How many of you are trying to eat healthier this year ( raising my hand!!). Well as promised throughout the month of January, I will be sharing some healthy recipes that you all can enjoy. A few days ago, I shared a recipe for cabbage soup, which is known as the ” cabbage soup diet”. This time around, I’m sharing a super easy, and healthy vegetable stir fry recipe.
This vegetable stir fry recipe is quite simple. I use a combination of fresh, and canned vegetables. This veggies stir fry, contains no meat, but you can easily toss in some chicken breast to make it a chicken and vegetable stir fry. You can even add shrimp!
I personally like to serve my stir fry over rice, white or brown. However, you can certainly serve this vegetable stir fry with noodles, or even quinoa.

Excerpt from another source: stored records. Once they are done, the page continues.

Calculated properties

| crystal | case | method | remark | ¹⁷⁷Hf Fermi contact hyperfine interaction [MHz] | axial hyperfine constant b of hafnium-177 with A∥ = a + 2b [MHz] |
|---|---|---|---|---|---|
| m-HfO2 | oxygen vacancy paired with hydrogen in an interstitial position, charge -2, spin 1/2, on the O site with 4 Hf at a mean 2.20 Å, about C1 symmetry, nucleus: Hf with 1 H at 1.96 Å and 6 O at 2.10 to 2.31 Å, 3.22 Å from the atom with the most spin | DD-PBE0 on HSE06 geometries | hardly checked against measurements for such a metal; the orbital term is left out, and may be large; the isotropic part lacks core polarization | 11.1 | 5.61 |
{"compound": "tetragonal YC2", "system": "(001) surface plane, 6.1 Å film", "method": "MACE-MPA-0 (machine-learned potential)", "surface energy γ [J/m2]": 1.46}
{"compound": "hexagonal YTaN2", "space_group": "P6_3/mmc, no. 194", "system": "(11-20) surface plane, 7.9 Å film", "method": "PET-MAD-S 1.6 (machine-learned potential)", "surface energy γ [J/m2]": 2.42}
{"compound": "Pb3Zn2S5", "space_group": "C2/m", "system": "(010) surface, 8.2 Å film", "method": "GGA-PBEsol", "surface energy γ [J/m2]": 0.23}
{"compound": "hexagonal Sr2Ag3In6", "space_group": "P-62m, no. 189", "system": "(10-10) surface plane, 14.6 Å film", "method": "AM05", "remark": "doubtful: it includes the strain energy of another functional's geometry", "surface energy γ [J/m2]": 0.72}
{"compound": "rhombohedral Hf2CSe", "space_group": "R3m, no. 160", "system": "(11-20) surface plane, 5.1 Å film", "method": "PET-OMAD-S (machine-learned potential)", "surface energy γ [J/m2]": 2.15}
{"compound": "rhombohedral YZnAsO", "space_group": "R-3m, no. 166", "system": "(11-20) surface plane, 5.9 Å film", "method": "HISS", "remark": "doubtful: it includes the strain energy of another functional's geometry", "surface energy γ [J/m2]": 0.92}
{"compound": "tetragonal MgAg2Cu", "space_group": "I4/mmm, no. 139", "system": "(100) surface plane, 4.0 Å film", "method": "r²SCAN", "surface energy γ [J/m2]": 1.04}
{"compound": "trigonal Li2Nb2Se3S", "space_group": "P3m1, no. 156", "system": "(11-20) surface plane, 3.4 Å film", "method": "r²SCAN", "surface energy γ [J/m2]": 1.00}
{"compound": "rhombohedral Pd2NiSn4", "space_group": "R-3m, no. 166", "system": "(10-11) surface plane, 14.4 Å film", "method": "rMS-RPBEl", "remark": "doubtful: it includes the strain energy of another functional's geometry", "surface energy γ [J/m2]": 0.79}
{"compound": "tetragonal Sc2As", "space_group": "P4/nmm, no. 129", "system": "(101) surface plane, 13.9 Å film", "method": "HSE", "remark": "doubtful: it includes the strain energy of another functional's geometry", "surface energy γ [J/m2]": 1.62}
{"compound": "orthorhombic CsAlSe2", "space_group": "Ama2, no. 40", "system": "(110) surface plane, 13.8 Å film", "method": "N12-SX", "remark": "doubtful: it includes the strain energy of another functional's geometry", "surface energy γ [J/m2]": 0.42}
{"compound": "SrPd4In6", "space_group": "I-42m", "system": "(001) surface, 10.0 Å film", "method": "r²SCAN", "surface energy γ [J/m2]": 1.04}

Toss in some meat, and you can make these stir fry recipes as well!
- Pork Stir Fry
- Beef Stir Fry
- or even Tofu Stir fry!
Be sure to share this vegetable stir fry recipe on Pinterest!
Print the recipe below, and subscribe to my mailing list.. It’s FREE!
Vegetable Stir Fry
- 15 oz canned baby corn drained
- 8 oz canned water chestnuts drained
- 2 cups broccoli frozen
- 1/2 red bell pepper washed and sliced
- 1/2 yellow bell pepper washed and sliced
- 1/4 cup light brown sugar
- 1/4 low sodium soy sauce
- 3 tbsp chopped garlic in olive oil
- 1 tbsp sesame oil
- 1/2 tsp red pepper flakes
- Sesame seeds optional
- Sauté your vegetables in a large pan with your sesame oil and garlic for about 5 minutes.
- Add your brown sugar, soy sauce, and red pepper flakes and stir.
- Cover your pan for about 10 minutes, stirring every couple minutes.
- Serve over sticky rice, top with sesame seeds and enjoy!